▶ **Work to complete**:
Using the message about Python class definitions, give a short answer to each point.
(a) What does the message name as an example of Python variations on syntactic sugar?
(b) Which three strings are assigned to A in the code?
(c) If there is already an __init__ method, which object should be used there to reference the variables needed?

▶ **Document segment**:
-------------------------

2018-12-27 Thread Avi Gross
There have been several discussions about unexpected behavior when people
write programs within a class definition. Some suggest various ways around
the problem and that is fine although I bet new people will keep
encountering this issue.

 

I have some questions about what people want to do with this kind of
programming and for each use, there may be suggested ways to get things done
and get the right result in a reasonably natural way.

 

I have some overall concerns regarding the aggressive approach taken in
Python toward supporting too many features in what is loosely considered
object-oriented programming to the point where some combinations interact in
mathematically intractable ways resulting in concessions and compromises
such as the one we see.

 

Question 1: Do you want evaluation at class definition time or at run time?

 

Question 2: Do you want the variables available at the class level or at the
instance level?

 

Question 3: Which python variations on syntactic sugar, such as list
comprehensions, get expanded invisibly in ways that make the problem happen
by asking for variables to be found when no longer in the visible range?

 

There may be matters of efficiency some would consider but some of the
examples seen recently seemed almost silly and easy to compute. The people
asking about this issue wanted to define a bunch of CONSTANTS, or things
that might as well be constants, like this:

 

def Foo():

A = ("male", "female", "other")

B = [ kind[0] for kind in A ]# First letters
only

# And so on making more constants like a dictionary mapping
each string to a number or vice versa.

 

All the above can be evaluated at the time the class is defined but
unintuitive scope rules make some operations fail as variables defined in
the scope become unavailable to other things that SEEM to be embedded in the
same scope.

 

So, are these constants being called as Foo.A or are they used after an
instance is created like:

 

Aleph = Foo()

# Use Aleph.A 

 

If they are ONLY to be used within an instance of Foo or invoked from within
there, there may be a fairly simple suggestion. If you already have a
__init__ method, then instantiate the variables there carefully using the
self object to reference those needed.

 

def Foo():

def __init__(self):

# calculate A and B and whatever.

self.A = A

self.B = B

# .

-------------------------

▶ **The data**:
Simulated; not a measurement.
{"formula": "BeSe", "space_group": "F-43m", "property": "relaxed structure and ground state", "method": {"name": "revPBE+D3", "program": "dft", "in_general": "The crystal is relaxed with density functional theory in a plane-wave PAW code, using revPBE+D3, with spin. That is revPBE, a GGA functional, with the D3(BJ) correction for dispersion forces. DFT starts from a learned potential's guess (PET-MAD or PET-OMat) where that lies near the starting structure, and from the starting structure too where the guess goes far. A few collinear magnetic orders are tried wherever a moment survives, and the relaxation keeps the starting symmetry unless such an order lowers it. All this is at 0 K, for perfectly ordered crystals, without zero-point energy, spin–orbit coupling or a Hubbard U."}, "values": {"volume_Å3_per_atom": 16.32, "density_g_per_cm3": 4.48, "formation_energy_eV_per_atom": -0.722, "band_gap_eV": 2.61, "least_direct_gap_eV": 4.78, "magnetic_order": "none"}, "structure": {"cell": {"a": 5.073}, "sites": [["Be", "4a", 0, 0, 0], ["Se", "4c", 0.25, 0.25, 0.25]], "relaxed_in": "revPBE+D3", "starting_structure": "a calculated one from the Materials Project", "before_relaxation": {"space_group": "F-43m", "cell": {"a": 5.168}, "sites": [["Be", "4a", 0, 0, 0], ["Se", "4c", 0.25, 0.25, 0.25]]}}, "notes_on_the_results": {"notes": ["Relaxed BeSe: space group F-43m, 2 atoms in the primitive cell, 16.32 Å³ per atom, 4.48 g/cm³", "Neighbours: Be has 4 Se at 2.20 Å [BeSe₄ tetrahedron]. Se has 4 Be at 2.20 Å. The shortest Be–Be distance is 3.59 Å.", "Formation energy: −0.722 eV per atom, from hcp Be (space group P6_3/mmc) and trigonal Se (space group P3_121).", "Magnetism: no moments survive from a start with parallel spins.", "Band gap (revPBE+D3): 2.61 eV, indirect, from Γ to X. The least direct gap is 4.78 eV, at Γ."]}, "run_times": {"this_calculation": ["revPBE+D3 single point, 2 runs (2 atoms): 1 s (7×7×7 k-mesh, spin-polarised) and 2 s (11×11×11 k-mesh) on 4 vCPUs.", "revPBE+D3 relaxation (2 atoms, 7×7×7 k-mesh, 5 steps): 2 s on 4 vCPUs (AMD EPYC).", "revPBE+D3 single point with band energies, 3 runs (2 atoms, 7×7×7 k-mesh): from 1 s (bands at 73 k-points) to 1 s (bands at 11 k-points) on 4 vCPUs (AMD EPYC), summing to 3 s.", "s-dftd3, D3 dispersion energies at several volumes (2 atoms): 1 s on 4 vCPUs (AMD EPYC).", "Together these used 36 vCPU-seconds."]}}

-------------------------

▶ **Task output**:
(a) List comprehensions
(b) "male", "female" and "other"
(c) The self object